Margins shrinking but not vanishing
Glenbrook has reached practical completion at The Trilogy, a 232 apartment build-to-rent scheme on Ellesmere Street in Castlefield. The 220K SF scheme was forward funded by The Moorfield Group in a £40M deal, and incorporates a series of features specifically for the mid-market BTR tenant.
“I don’t think the Inhabit scheme is a good barometer," Sherry said. "It missed the BTR market at its height, and has remained empty, it's right next to a railway line with buildability issues. A more conservative scheme could be delivered there and probably will be. But that aside, nothing in the BTR market has really changed, as the Q1 BTR figures show.”
Sherry said well-located and well-priced schemes will still attract investors and tenants, but that finding those well-located sites requires more ingenuity.
“It’s a challenge but there are still plenty of opportunities as the tram lines extended, and in surrounding boroughs. I don’t think everyone’s margins have been affected in the same way, although for everyone land values have gone up and so have construction costs. I think it depends how cautious a developer is, and some prefer not to put the viability under so much pressure by bidding high on land costs,” Sherry said.
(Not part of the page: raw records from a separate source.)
Task: estimate the PBEsol result for a neutral Y-on-Nb antisite in YNbO4 (space group P2/c) (24-atom cell, from the pure elements) (remark: doubtful: it includes the strain energy of another functional's geometry).
Answer: defect formation enthalpy ΔH_f 3.28 eV

Task: estimate the r2SCAN result for BeTi (space group R3̄m).
Answer: volume 12.6 Å³/atom

Q: What does PBEsol give for PdPb₄ (space group Ccce)?
A: The volume is 26.8 Å³/atom.

Task: estimate the HSE03 result for a 2D form of In₃GaSe₄ (space group Pm) (1 layer) (remark: doubtful).
Answer: CBM depth below vacuum 4.16 eV

Q: What does PBE give for the (100) surface of TaNbN2 (space group Imm2) (8.9 Å film)?
A: The work function is 4.26 eV.

Task: estimate the PBE+D3(BJ) result for Pb₂Mg₄I₁₁Br (space group Pm) (remark: doubtful).
Answer: effective mass of electrons 0.70 m0

Task: estimate the HSE06@PBE result for a sheet of AsPTe3 (space group C2/m) (2 layers).
Answer: CBM depth below vacuum 3.99 eV

Q: What does PBE give for a (110)-oriented β-LiAl surface (space group Fd3̄m) (9.0 Å film)?
A: The work function is 4.08 eV.

Task: estimate the PET-MAD-S 1.6 (machine-learned potential) result for a (112̄0)-oriented GeSiCSn surface (space group R3m) (9.4 Å film).
Answer: γ_surf 1.21 J m⁻²

Task: estimate the PBE+D3(BJ) result for a 2D form of W₂MoS₃Se₃ (space group Cm) (2 layers).
Answer: hole effective mass (harmonic mean over directions) 1.118 m0

Q: What does PBE give for a neutral O vacancy (site 1 of 4) in V2O5 (space group Pnma) (28-atom cell)?
A: The total spin magnetic moment of the cell is 2.001 μ_B.

Q: What does PBE give for a neutral Mo vacancy in TiMoC (space group P3m1) (27-atom cell)?
A: The N(E) within ~0.4 eV of E_F is 0.624 states/eV per atom.

Task: estimate the PBE result for HfNbTi₂O₈ (space group Cmm2).
Answer: computed energy gap 0.00 eV

Task: estimate the PBEsol result for SnGe₂Se₃ (space group Cm).
Answer: volume 23.5 Å³/atom

Task: estimate the PBE result for the (001) surface of OsSe2 (space group Pa-3) (8.9 Å film).
Answer: ionization energy 4.72 eV

Task: estimate the PBEsol result for a (11-20) film of MoC (about 7 Å thick, with Ge for the outermost C).
Answer: N(E) within ~0.2 eV of E_F 0.611 states/eV per atom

“There’s also pressure on margins from the fact that where there were two developers for every site, there are now 10, as well as build-for-sale developers who sold overseas now looking to the UK institutional market to build BTR. But we have another 600 Manchester BTR units starting in the next 12 months, so it's not a sector we’re worried about.”
Inhabit’s Whitworth Street scheme is well-located, as several other developments in the immediate vicinity attest. It has planning permission, and if the timetable is to be believed, it is close to finding a joint venture partner. No doubt it will happen in some form. But in the next two years Manchester may find more schemes moving more slowly, as developers face up to a squeeze from contractors at one end, and potential rent-paying tenants at the other.